I hope that figures from 40,000-50,000 to even 80,000 Serbs are not considered small by people. Besides, the UstaĊĦe are said to have killed over 300,000 Serbs all together. I hope you consider what happened to the Serbs in NDH was genocide.

Interesting website, Kirk. You must be putting in a lot of effort!

However, could you tell me how you think the Western media's portrayal of the Bosnian Serbs and Serbs during the wars affected Diaspora Serbs? 'Cause being one myself, I have to tell you that none of that media coverage was nice to listen to.

Listen, I'm not asking for anyone to challenege what actually happened during the wars, since it's all been well documented by respected institutions like the ICTY. But do you consider that sections of the Western media may have exagerrated things? You know how the media can sensationalise events, even trivialise them.

Like I've mentioned, I'm not - and I repeat - NOT challenging what happened. That's what Diana Johnstone and Michael Parenti have done! Just questioning the media picture in the West.

Thanks Kirk. You can visit my blog and discuss that there.

Kirk Johnson said...

Daniel, I think that that most reasonable observers know that the figures given for Serb casualties around Srebrenica were grossly exaggerated. No doubt about it. And I've seen some of the "war porn" some genocide denial websites use. Disturbing stuff.

Alan--thank you so much for you kind and thoughtful comment.

I have always believed that Western media coverage of the war had an unfortunate tendency to consider the actors in Bosnia to be uniform ethnic groups. Coverage here tended to be about "the Serbs", "the Muslims", and so on. It's unfortunate the individuals who had nothing to do with the atrocities being committed got tarred with the same brush. Collective identity and collective guilt go hand in hand.

I looked at your blog--it seems interesting! I will definitely spend some time reading it when I get a chance.

Thanks for taking the time to read mine.

Anonymous said...

Alan, in the UK the news coverage of the war in Bosnia tended to reflect the dominant aspects of the violence, so it wasn't surprising that the Serb violence tended to predominate, though I remember fairly substantial coverage of the fighting in Mostar and the HVO's finest hour in Ahmici.
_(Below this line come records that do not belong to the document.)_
Computed values

1. SeS7 (P-1): diffusion Monte Carlo on cohesion (with LDA's fixed nodes, against r2SCAN+rVV10) DMC correction to E_coh -0.17 eV/atom
2. antiperovskite Mg3SbN: diffusion Monte Carlo on cohesion (with LDA's fixed nodes, against r2SCAN) DMC correction to E_coh -0.13 eV/atom
3. Mg2Si2As3P (C2): diffusion Monte Carlo on cohesion (with LDA's fixed nodes, against r2SCAN) DMC correction to E_coh -0.05 eV/atom
4. stibioclaudetite (SbAsO3) (P21/c): diffusion Monte Carlo on cohesion (with LDA's fixed nodes, against r2SCAN+rVV10) DMC correction to E_coh -0.19 eV/atom
5. KLiSe (P4/nmm): diffusion Monte Carlo on cohesion (with LDA's fixed nodes, against r2SCAN+rVV10) DMC correction to E_coh -0.01 eV/atom
6. Ca3Al2O6 (I4/mmm): diffusion Monte Carlo on cohesion (with LDA's fixed nodes, against r2SCAN) DMC correction to E_coh -0.09 eV/atom
7. Zr2Se3S3 (Pm): diffusion Monte Carlo on cohesion (with LDA's fixed nodes, against r2SCAN+rVV10) DMC correction to E_coh -0.13 eV/atom
8. 2H-AlN: diffusion Monte Carlo on cohesion (with LDA's fixed nodes, against r2SCAN) DMC correction to E_coh -0.01 eV/atom
9. ZrNF (P21/c): diffusion Monte Carlo on cohesion (with LDA's fixed nodes, against r2SCAN) DMC correction to E_coh 0.11 eV/atom
10. Ba3P2O6 (P-1): diffusion Monte Carlo on cohesion (with LDA's fixed nodes, against r2SCAN) DMC correction to E_coh -0.07 eV/atom
11. CsAsCl4 (Pbcm): diffusion Monte Carlo on cohesion (with LDA's fixed nodes, against r2SCAN) DMC correction to E_coh 0.03 eV/atom
12. LiSbTeO6 (P-31c): diffusion Monte Carlo on cohesion (with LDA's fixed nodes, against r2SCAN) DMC correction to E_coh -0.10 eV/atom
13. Na2BSO4F3 (P-1): diffusion Monte Carlo on cohesion (with LDA's fixed nodes, against r2SCAN) DMC correction to E_coh -0.03 eV/atom
14. delta′-SrSiO3 (P21/c): diffusion Monte Carlo on cohesion (with LDA's fixed nodes, against r2SCAN) DMC correction to E_coh -0.03 eV/atom
15. SbAsTe3 (C2/m): diffusion Monte Carlo on cohesion (with LDA's fixed nodes, against r2SCAN+rVV10) DMC correction to E_coh -0.15 eV/atom
16. AlSe (R3m): diffusion Monte Carlo on cohesion (with LDA's fixed nodes, against r2SCAN+rVV10) DMC correction to E_coh -0.12 eV/atom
formula & space group & system & functional & V/N [A^3/atom] & lab value \\
\hline
Ni$_{7}$SnP$_{2}$ & I4/mmm & - & r2SCAN & 12.0 & - \\
K$_{2}$UO$_{4}$ (potassium monouranate) & I4/mmm & - & HSE06 & 17.8 & volume = 17.62 Å³/atom (diffraction) \\
HfFeGe & P-62m & - & r2SCAN & 15.5 & - \\
Ba$_{7}$HgAl$_{16}$O$_{32}$ & P1 & - & r2SCAN & 14.8 & - \\
ScF$_{2}$ (scandium(II) fluoride) & Fm$\bar{3}$m & non-spin-polarized & r2SCAN & 11.8 & - \\
Dy$_{4}$HgSe$_{2}$ & I4/mmm & - & r²SCAN+rVV10 & 25.8 & - \\
Ho$_{2}$Te$_{3}$ (diholmium tritelluride) & Fddd & - & r²SCAN+rVV10 & 34.0 & - \\
InN (indium(III) nitride) & - & - & HSEsol & 15.1 & volume = 15.39 Å³/atom (diffraction) \\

Computed values

* monoclinic Tl2NpCl4F2 (space group #12): r²SCAN+rVV10 magnetization 0.16 T
* orthorhombic Ti2Pd (space group #63): r2SCAN meta-GGA orbital-resolved DOS at E_F for Ti 3d (eV⁻¹ per Ti atom) 0.97, orbital-resolved DOS at E_F for Pd 4d (eV⁻¹ per Pd atom) 0.18
* tetragonal Ba2Ca2Cu3HgO8 (space group #123): r²SCAN+U O 2p orbital occupancy per atom 5.3, occupied O 2p band centre relative to the VBM -2.71 eV
* triclinic C32H28N2S4 (space group #2): r²SCAN+rVV10 E_f 0.0 eV per atom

Computed values

Within r2SCAN, Sn on Sc's site in cubic Sc2O3 in Ia-3 (on the 8a site with 6 O neighbours at a mean 2.12 Å) is found to have a tin Bader net charge at a total defect charge of +1 of 2.57 e and a tin Bader net charge at a total defect charge of -1 of 1.44 e.
Within r²SCAN+rVV10, the Sn_Se defect in α-GeSe is found to have a tin Bader net charge at a total defect charge of 0 of 0.29 e, a tin Bader net charge at a total defect charge of -1 of 0.12 e and a tin Bader net charge at a total defect charge of -2 of 0.05 e.
The Sn_In defect in zinc-blende InP in F-43m was studied in r²SCAN+rVV10, where its tin Bader net charge at a total defect charge of +1 equals 1.08 e.
The Sn_As defect in alpha-As2Te3 in C2/m (Wyckoff position 4i, 6-fold coordinated by Te, average bond length 2.87 Å) was studied in r²SCAN+rVV10, where its tin Bader net charge at a total defect charge of +1 equals 0.86 e, its tin Bader net charge at a total defect charge of 0 equals 0.80 e and its tin Bader net charge at a total defect charge of -1 equals 0.74 e.
The Sn_Si defect in 4H-SiC (2b site, CN = 4 (C), d_avg = 1.89 Å) was studied in r2SCAN, where its tin Bader net charge at a total defect charge of 0 equals 1.60 e.
A top Sn atom (originally bonded to 5 O) carrying 3 HCOO (the surface has 3 H on its O atoms) on clean rutile SnO2(110) surface (in-plane supercell area: 1.29 nm2) was studied in r²SCAN+rVV10 (remark: a state may be metastable; sensitive to the slab's thickness), where its Bader charge q of the tin atom equals 2.59 e, its Q_Bader(ligands, total) equals -1.98 e, its Sn atom outward displacement equals 1.18 angstrom, its shortest surface bond of the Sn atom equals 2.12 angstrom and its number of surface bonds retained by the Sn atom equals 4.
The Sn_Nb defect in B-Nb2O5 was studied in r2SCAN, where its tin Bader net charge at a total defect charge of +1 equals 2.64 e and its tin Bader net charge at a total defect charge of -1 equals 2.65 e.
Within r2SCAN, the Sn_In defect in ZnInGaO4 in R3m is found to have a tin Bader net charge at a total defect charge of +1 of 2.54 e.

However the current affairs coverage was much more "balanced", in the sense that UK government views favouring non-intervention were featured alongside excessively non-interventionist screen-time for for articulate and vociferous Serbs like Srdja Trifkovic and and the glib Marko Gasic http://www.telegraph.co.uk/htmlContent.jhtml?html=/archive/1999/04/26/tlbori26.html.

I'm afraid many of the the Diaspora Serbs appeared more concerned to express contempt for the West's misunderstanding of their case than they were to explain the evidence on screen that backed what Mazowiecki had reported only too clearly was happening. So though you yourself may have noticed the media bias that may occasionally have surface, my impression was that too often in the interests of a phony "balance" Serb spokespersons were handled much too respectfully and uncritically.